At the café in the center of Milan, where the priest shamelessly recounts his love life, his young companion arrives, blushing when Father Andrea asks him, "What, you don't even give me a kiss?" The plan is to leave the Church as soon as Giorgio finishes his studies: "I can't take it anymore. I thank God for having given me the experiences I've had and for having allowed me to meet the people I've met. But today, I feel a bit embarrassed when I confess sexual sins: those people are looking for someone to remind them of the doctrine, and when I talk to them, I feel a sense, not of compassion, but of sadness, seeing how much they suffer for no real reason. So I try to make them understand..." With what words? "I try to make them understand that doctrine isn't everything. I point out websites for information, I recommend talking about it with others, and most of the time they leave happy with some new ideas to ponder. I always distinguish between official doctrine and biblical questions; I tell them that their lives are at stake.".
So, given the contradictions and worries, why not leave the Church immediately? "I have to think about leaving, for now I can't give up the million and a half old lire I earn from teaching and attending services, but as soon as Giorgio has a job... I can't give up on myself, I can't give up pursuing this love." Now Don Andrea lives in a modest apartment, says Mass almost every day, carries out pastoral activities with youth groups, teaches theology, and is highly regarded by his superiors ("if they knew, they'd be shocked..."). The fact is that while he is forced to hide his "sexual orientation" and his intimate life from his superiors, he is forced to hide the fact that he is a priest from his friends in the Arcigay group, which he attends every week: "Otherwise they'll shower me with insults...". Two separate identities that cannot continue to coexist: "I feel alive, sometimes I feel like I'm 23 or 24, the days fly by and I'm happy. But I realize that the life of a priest today, unfortunately, is irreconcilable with life as a couple, so a choice is made. In a few years, I'll pack my bags and leave." Is packing enough? "The procedures for leaving the cassock are not within my jurisdiction; the hierarchy will investigate, but I don't care. They created this whole juridical-theological mess and they'll deal with it.".

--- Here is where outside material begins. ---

rhombohedral Na3AsSe3 (R3c, No. 161) by PBEsol → hole conductivity effective mass (directional harmonic mean) 1.075 m0
orthorhombic Nb2Pd3S8 (Pbam, No. 55) by PBE → hole conductivity effective mass (directional harmonic mean) 0.834 m0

Judging by his gaze and smile, Father Andrea seems genuinely happy. He talks, gets excited, shows photocopies of articles on chastity and homosexuality, and tries to refute the official theories: "Homosexuality is not an illness, even if it's convenient for the Church to think so; it's reassuring. Of course, it's true that many priests go from one depression to another; even when they're hyperactive, they often relapse into anguish because they can't accept themselves for who they are. There are people who go to saunas to have sex or simply watch a movie with a hot actor and are destroyed by guilt the next day. Now that's an illness." The fact is that homosexuality is mostly judged, unlike heterosexuality, as "an orientation that leads you to sin: the problem should not be homosexuality but chastity. Since '68, the Church has been in a bind from the standpoint of theological research, conflating the unitive and procreative meanings, and it won't get out of it until it denies everything. And how can it deny everything? "By recognizing that sexuality in general is something beautiful and good: bonum diffusivum sui, good spreads itself, it's contagious... And then it's not clear why a homosexual should be 'intrinsically disordered,' as they say: these words weigh like boulders. But deep down, even a small lie is intrinsically disordered... Now, after much study, I understand that there is no sin in love. And if the Church doesn't want to acknowledge this, so be it: I have decided to live fully who I am because I don't want to reject the Lord's blessing.".